Bijective function from $\Bbb Z^+$ to $\Bbb Z\backslash \{-1,0,1\}$
Based on what someone in the comments section said about the output forming a sequence like $2, -2, 3, -3, 4, -4, ...$, I came up with the following function:
$f(n)=\left\lceil{\left(\frac{n+2}{2}\right)}\right\rceil\cos\left(\pi n\right)$
Graphically, it would look like this:
Claim: if $\alpha: A\to B$ is a bijection and $\beta:B\to C$ is a bijection, $\gamma:A\to C$ given by $\gamma:=\beta\circ \alpha$ is a bijection.

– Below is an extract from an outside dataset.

low-cristobalite SiO2 (101) facet carrying trimethylsilyloxy groups at 2.4/nm² and OH at 2.4/nm², C atom (in C7H6O; bonded to 3 C) of reacted benzaldehyde (turned into C8H9O (with CH3 from the slab, on Si)), adsorbed at an areal density of 0.61/nm² by r²SCAN+rVV10 (remark: one of several forms of this termination; other products may be lower) -> lower end of the C–C bond-length range 1.39 Å, maximum bond distance r_max(C–C) 1.51 Å, height relative to the topmost heavy atom of the surface before adsorption -0.3 Å
OH/H-terminated Si(100)-(2×1) (one of each per dimer, all OH on the same side of the dimer row), C atom (in C5H2F6O2; bonded to 2 C and O) of reacted hexafluoroacetylacetone (enol) (inserted into a surface Si-Si bond), adsorbed at an areal density of 0.85/nm² by r²SCAN+rVV10 (remark: other products may be lower) -> lower end of the C–C bond-length range 1.33 Å, maximum bond distance r_max(C–C) 1.51 Å, C-O bond distance 1.35 Å, height relative to the topmost heavy atom of the surface before adsorption 1.6 Å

{"compound": "antiparallel bilayer of GaSe-type AlTe on InSe midway between AbbA BaaB and AbbA CbbC stacking", "system": "stacking written from the bottom layer up, anion sites capitalized, lattice mismatch fully accommodated by strain", "method": "r²SCAN+rVV10", "remark": "not checked against measurements", "energy relative to AbbA BaaB stacking [meV per unit cell]": 17.34, "interlayer separation measured between the facing planes of atoms [Å]": 3.493, "Δφ (electrostatic potential in vacuum, above minus below) [mV]": 100.7}
{"compound": "Pt", "space_group": "Fm-3m", "system": "interstitial F diffusion, at the highest-energy saddle point for 3D diffusion, F coordinated by 4 Pt", "method": "r²SCAN", "remark": "run without spin, though r2SCAN would give the crystal moments", "nearest F–Pt separation [Å]": 2.00, "distance from F to the nearest ideal Pt lattice site [Å]": 1.44, "site-to-site distance d for the F jump [Å]": 1.97}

This allows us to make 'pit stops', i.e. to construct the bijection one map at a time.
To go from $\mathbb{Z}^+\to \mathbb{Z}$, one way is send $n$ to $(n+1)/2$ if $n$ is odd (this will map into $\mathbb{Z}^+$) and to send $n$ to $(2-n)/2$ if $n$ is even (this will map into $\mathbb{Z}^-\cup \{0\}$).
Now that we're in $\mathbb{Z}$, we can 'delete zero' from the range by sending $n$ to $n+1$ if $n\ge 0$ and otherwise sending $n$ to itself (i.e., leaving it untouched).
I will leave it to you to extend this to deleting the other two points and to come up with a closed-form, if you wish.